Recent Articles
Oct 16, 2009 | No Comments | Sean Mills
Finally some CRE news unfortunately it is not the good news we could all use.-Sean
Commercial real estate vacancies hit nearly 25% in Phoenix Valley area. Scottsdale and Southeast Valley vacancies are even higher. Please consider Office vacancy rates in Valley hit record.
Nearly 1 out of every 4 square feet of Valley office space was vacant [...]
Finally some CRE news unfortunately it is not the good news we could all use.-Sean
Commercial real estate vacancies hit nearly 25% in Phoenix Valley area. Scottsdale and Southeast Valley vacancies are even higher. Please consider Office vacancy rates in Valley hit record.
Nearly 1 out of every 4 square feet of Valley office space was vacant in the third quarter ending Sept. 30, commercial-real-estate experts said.

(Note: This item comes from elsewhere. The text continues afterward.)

vacancy or a hydride was checked. Sites with no such form, which can be most of them, give no value. Two sites that lead to one form count once, and a quantity is over those that have it in all its methods. The methods share their atoms, so they can agree on a difference that is only the sample's scatter."], "members": [{"member": "In:Ga:Zn = 1:1:1, cooled at 10 K/ps", "note": "Over 14 values, with a standard error of about 0.08. In 5, the form leaves a lasting rearrangement of the film. In 2, the form relaxes to another structure in HSE06.", "r²SCAN": 0.16, "LAK": 0.14, "HSE06": 0.15}, {"member": "In:Ga:Zn = 1:1:2, cooled at 30 K/ps", "note": "Over 4 values, with a standard error of about 0.24. In 1, the form leaves a lasting rearrangement of the film.", "r²SCAN": 0.02, "LAK": -0.02, "HSE06": 0.02}, {"member": "In:Ga:Zn = 1:1:4, cooled at 10 K/ps", "note": "Over 5 values, with a standard error of about 0.13. In 2, the form leaves a lasting rearrangement of the film.", "r²SCAN": 0.2, "LAK": 0.18, "HSE06": 0.18}], "agreement": {"margin": 0.34, "all methods": {"on_each_member's_sign": {"agree": 0, "disagree": 0, "too_close_to_tell": 3}, "on_each_pair's_order": {"agree": 0, "disagree": 0, "too_close_to_tell": 3}}, "LAK against r²SCAN": {"on_each_member's_sign": {"agree": 0, "disagree": 0, "too_close_to_tell": 3}, "on_each_pair's_order": {"agree": 0, "disagree": 0, "too_close_to_tell": 3}, "mean_difference": -0.0267, "mean_absolute_difference_as_percent_of_the_mean_size": null, "mean_absolute_difference_in_changes_between_members_as_percent_of_their_mean_size": null}, "HSE06 against r²SCAN": {"on_each_member's_sign": {"agree": 0, "disagree": 0, "too_close_to_tell": 3}, "on_each_pair's_order": {"agree": 0, "disagree": 0, "too_close_to_tell": 3}, "mean_difference": -0.01, "mean_absolute_difference_as_percent_of_the_mean_size": null, "mean_absolute_difference_in_changes_between_members_as_percent_of_their_mean_size": null}}}]}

That’s about 28 million square feet of empty space, according to Phoenix commercial-realty brokerage Colliers International, one of several Valley firms tracking the progress of sales and the leasing of office, industrial and retail buildings.
Within the next few months, about 2 million more square feet of office space will open, and less than 20 percent of it has been reported as spoken for by a future tenant.
One of the soon-to-open buildings, the 400,000-square-foot One Central Park East office tower in downtown Phoenix [at left], has yet to announce a lease agreement despite plans to open by the end of the year.
“Actually, leasing agents are optimistic,” said Broker Mindy Korth of Phoenix-based CB Richard Ellis.
Korth said One Central Park is a desirable location that ultimately will find its audience. But she agreed with other experts that the high prices paid by companies such as One Central Park developer Mesirow Financial Real Estate Inc. could make it difficult to pay the bills, based on today’s lower lease rates.
More than 2,200 commercial properties in Maricopa County have received 90-day foreclosure notices since Jan. 1, representing more than $7 billion in real-estate loans on which the borrowers have failed to make payments.
Valley Vacancies
- Overall vacancies – 24.2 percent
- Scottsdale vacancies – 29.1 percent
- Downtown Phoenix vacancies – 15.7 percent
- Southeast Valley vacancies – 30.5 percent
Musical Chairs, With “Desirable Chairs” Added Each Round
Arizona leasing agents are optimistic because the “real-estate crash positions Phoenix as an attractive relocation area for companies in more expensive states, such as California“.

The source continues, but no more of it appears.